In 2011, my newly wed husband and I decided to get out of debt. It felt counter-intuitive because it was, after all, our first year of marriage. Weren’t we supposed to be having fun and seeing the world, not battling debt in a tiny apartment and a rice and beans diet?
We didn’t understand it fully at the time, but spending our first year of marriage battling debt as a team was one of the best decisions we’ve ever made. Not only did it help us learn better financial habits, but it helped us change our behavior about money – and that having lots of it doesn’t directly correlate with “having fun.”
Fast forward to November 2012. At this point, my husband and I were living 100% off of his income and putting each of my paychecks toward our student loan and credit card debt. We sent our last check that month, bringing our beginning balance of $22,000 in 2011 to $0. Ah, sweet relief!
Six weeks later, we became parents.
Was getting out of debt worth it? Yes.
(Here’s one other guy who thinks so, too. Read his story.)

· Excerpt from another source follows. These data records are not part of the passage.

{"compound": "intermetallic YScCu", "space_group": "P4/nmm, #129", "method": "GGA-PBEsol", "E_form [eV/atom]": -0.15}
{"compound": "intermetallic TiNb2", "space_group": "I4/mmm, #139", "method": "r²SCAN", "ρ [g/cc]": 7.316, "average nearest-neighbor distance ⟨dNN⟩ [angstrom]": 2.815, "unit-cell edge length a [angstrom]": 3.309, "lattice parameter c [angstrom]": 9.688, "⟨d⟩ from the Nb site to its 13 NNs [angstrom]": 3.004}
{"compound": "titanium vanadium molybdenum carbide (Ti6VMoC4)", "space_group": "R3m, #160", "method": "r²SCAN", "resistivity ρ at 300 K [micro-ohm cm]": 66.9}
{"compound": "CdAl2Te2Se2", "space_group": "C2, #5", "method": "r²SCAN", "cell volume per atom [Å^3/atom]": 29.6}
{"compound": "Ba2RhTaO6", "space_group": "Fm-3m", "method": "GGA-PBEsol", "remark": "doubtful", "electron band mass [m₀]": 0.44}
{"compound": "barium vanadium nickel phosphide (BaVNiP2)", "space_group": "I-4m2, #119", "method": "GGA-PBEsol", "density of states N(E) averaged over approximately EF ± 0.2 eV [states/eV per atom]": 0.452, "degree of spin polarisation around EF [%]": 49.28, "largest single-site spin moment (m_max) [μB]": 0.865}
{"compound": "intermetallic LaYCo", "space_group": "Immm, #71", "method": "r²SCAN", "remark": "without LO-TO splitting", "top zone-centre optical mode [cm-1]": 179}
{"compound": "Si5Ge3", "space_group": "Cm", "method": "HSE", "cell volume per atom [Å^3/atom]": 21.0}
{"compound": "In3AlN4", "space_group": "R3m", "method": "HSE", "calculated direct gap Eg,dir [eV]": 1.127}
{"compound": "Mg2Sb3As", "space_group": "C2", "method": "HSE12s", "S-wave velocity of the polycrystalline material [km/s]": 1.921, "Debye temperature from elastic wave velocities [K]": 207.2}
{"compound": "Cd3HgSb4As4", "space_group": "R3m, #160", "method": "r²SCAN", "cell volume per atom [Å^3/atom]": 25.6}
{"compound": "Bi3S3O2", "space_group": "I4/mmm", "method": "r2SCAN+D3(BJ)", "calculated direct gap Eg,dir [eV]": 0.553}
{"compound": "intermetallic CaMg2La", "space_group": "Fm-3m, #225", "method": "r²SCAN", "unit-cell edge length a [angstrom]": 7.952, "ρ [g/cc]": 3.006, "average nearest-neighbor distance ⟨dNN⟩ [angstrom]": 3.443}
{"compound": "ordered Mg0.25Cd0.75Te", "space_group": "Pmm2, #25", "system": "+2.4% shear strain between [001] and [010]", "method": "WC", "total energy per atom referenced to zero strain [meV/atom]": 1.084, "shear component of the stress tensor [GPa]": 0.422}
{"compound": "cesium lutetium selenide (CsLuSe2)", "space_group": "P63/mmc, #194", "method": "r2SCAN+D3(BJ)-ATM", "wavenumber of the lowest-lying optical phonon at the Brillouin zone centre (negative if imaginary) [cm-1]": 30.97, "ε∞ (isotropic average)": 5.186, "static refractive index n(0) averaged over directions": 2.277, "birefringence (ne − no)": -0.155}
{"compound": "Mo2Sn3Sb", "space_group": "Fmm2", "method": "PET-OMat-S (machine-learned potential)", "modulus of rigidity (Hill average) [GPa]": 73.70, "E_Hill [GPa]": 182.5, "ν_VRH": 0.238, "longitudinal wave velocity of the polycrystalline aggregate [km/s]": 4.931, "S-wave velocity of the polycrystalline material [km/s]": 2.892, "Debye temperature from elastic wave velocities [K]": 345.8}
{"compound": "Cu3SbS4", "space_group": "P-43m, #215", "experimental value": "Cu3SbS4 (I-42m): volume = 19.55 Å³/atom (diffraction)", "method": "r²SCAN", "cell volume per atom [Å^3/atom]": 19.4}
{"compound": "cesium lithium platinum oxide (Cs2Li2PtO4)", "space_group": "C2/m, #12", "method": "HSE", "calculated E_gap [eV]": 2.37}
{"compound": "intermetallic DyAg3Ga2", "space_group": "P6/mmm, #191", "method": "r²SCAN", "largest single-site spin moment (m_max) [μB]": 4.582}
{"compound": "W2Mo2S7Se", "space_group": "P3m1, #156", "system": "+0.75% biaxial strain in the (0001) plane", "method": "GFN1-xTB (tight binding)", "remark": "doubtful: it relaxed to a cell whose proportions differ from the given one's by over 8%", "total energy per atom referenced to zero strain [meV/atom]": 1.282, "average in-plane stress (tensile positive) [GPa]": 1.536}
{"compound": "TiPt2S3Se3", "space_group": "P3m1, #156", "method": "optB86b-vdW", "calculated E_gap [eV]": 0.00}
{"compound": "Au2ZnSnS3Te", "space_group": "Cm, #8", "method": "PET-MAD-S 1.6 (machine-learned potential)", "E_form [eV/atom]": -0.31}
{"compound": "infinite-layer SrCuO2", "space_group": "P4/mmm", "experimental value": "SrCuO2 (Cmcm): highest zone-centre phonon = 580 cm⁻¹ (single crystal, polarized far-infrared reflectivity fit)", "method": "GGA-PBEsol", "remark": "without LO-TO splitting", "top zone-centre optical mode [cm-1]": 519}
{"compound": "intermetallic Ti2MoPt", "space_group": "Fm-3m, #225", "method": "BEEF-vdW", "cell volume per atom [Å^3/atom]": 15.6}
{"compound": "LiIn2SbTe2", "space_group": "I-4m2, #119", "system": "-1.5% biaxial strain in the (110) plane", "method": "r²SCAN", "cell volume per atom [Å^3/atom]": 33.4}
{"compound": "PtGe2", "space_group": "Pnnm", "experimental value": "volume = 17.39 Å³/atom (diffraction)", "method": "HISS", "cell volume per atom [Å^3/atom]": 17.3}
{"compound": "CsO3I", "space_group": "R3m", "experimental value": "band gap = 4.2 eV (powder)", "method": "HSEsol", "calculated direct gap Eg,dir [eV]": 4.458}
{"compound": "ZrAg2", "space_group": "I4/mmm", "method": "optB88-vdW", "calculated E_gap [eV]": 0.00}
{"compound": "intermetallic FeRu3Al8", "space_group": "Immm, #71", "method": "GGA-PBEsol", "remark": "doubtful: it relaxed to a cell whose proportions differ from the given one's by over 8%", "E_form [eV/atom]": -0.58}
{"compound": "intermetallic Sc3NiAu2", "space_group": "P4/mmm, #123", "method": "AM05", "density of states N(E) averaged over approximately EF ± 0.2 eV [states/eV per atom]": 0.767}
{"compound": "LiNi2AsP", "space_group": "Cmcm", "method": "PET-OMat-S (machine-learned potential)", "bulk elastic modulus [GPa]": 98}
{"compound": "beryllium mercury zinc sulfide (BeHgZn2S4)", "space_group": "I-42m, #121", "method": "HSE", "calculated direct gap Eg,dir [eV]": 2.811}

Did we enjoy battling debt?
In the moment, not terribly. But we knew it was money that we owed, so there was nothing to do but pay it and free up our income as quickly as possible. So, when we thought about the long-term gains? Yes, we enjoyed that.
There are two primary ways that you can still enjoy your weekends while battling debt, whether you’re single, married, have kids, or don’t have kids. I’ve divided them into two categories: Behavior and Finances.
Choosing to enjoy your life and make the most of it is a behavioral choice. Creating and implementing a step-by-step plan to accomplish your debt-free goal is a financial choice.
Here are several examples to help you understand how this can apply to your situation:
How to Enjoy the Weekend While Battling Debt
Behavior – What mental and emotional decisions can you make that will help you enjoy your life while battling debt?
- Rank the importance of debt freedom – How badly do you want to get out of debt? Do you want it as badly as you want to replace your 10-year-old car with something brand new off the lot? Do you want it so badly that you’re willing to sit down each month and create a spending plan to make it happen?
- Weigh the opportunity cost – If you decide to cut back on the weekends by not eating out as often or by not shopping for new clothes or gadgets, you can enjoy your time more by weighing the opportunity cost. Because you didn’t spend $50 at restaurants or $100 on a shopping spree, you can attack debt with an extra $150 THEREBY having the opportunity to spend money on clothes and restaurants down the road when you’re debt-free.
Be unified in your decisions with your spouse or accountability partner – There is power in unity. When my husband and I both believed in the debt payoff plan we established, it made it much easier to decide what we’d do on the weekends. Going for walks at the outdoor mall or riding our bicycles or baking a frozen pizza and doing movie night at home became some of our favorite pastimes, knowing how much money we were saving on more extravagant weekend plans.
Finances – What financial decisions can you make that will empower you while battling debt?
- Reduce the cost of a favorite weekend activity – Do you love eating at a new restaurant every Friday night? Try recreating your favorite restaurant meal at home for a fraction of the cost. Do you love going out for drinks with friends? Host a gathering at your house, instead. Sometimes, it’s just those little tweaks in the budget that help gain the most moment on your debt-free journey.
- Try a staycation – If you really need a vacation but can’t afford to take one because of your debt load, consider a staycation. My brother and his wife found a lodge located two hours from home right on the water. They asked their family to watch their kids and, for a very inexpensive cost, they were able to get away and enjoy some time together. BONUS: Because they booked accommodations during the off season, they only needed to pay half price. They went ahead and booked another weekend lodging for our parents to have their own getaway next weekend. How cool is that?
- Try using cash for things like restaurants and entertainment – I don’t know about you, but I find it extra difficult to control my spending during the weekend. The biggest change happened when my husband and I decided to use a set amount of cash each weekend for things like food, entertainment, and miscellaneous. I know without a shadow of a doubt that it worked, because whenever I veer off that path and use my debit card, our account starts to look like roadkill. (I don’t even know what that means, exactly, but it’s bad. Let’s just go with. It’s bad.)
As you’re battling debt, remember that life is still full of fun opportunities. What you’re doing is extremely important and will impact you (and your family) for the rest of your lives. So what if you have to forgo the $37 movie theater popcorn for a while? What’s that compared with taking your whole family to Hawaii in 10 years – and paying cash to do it?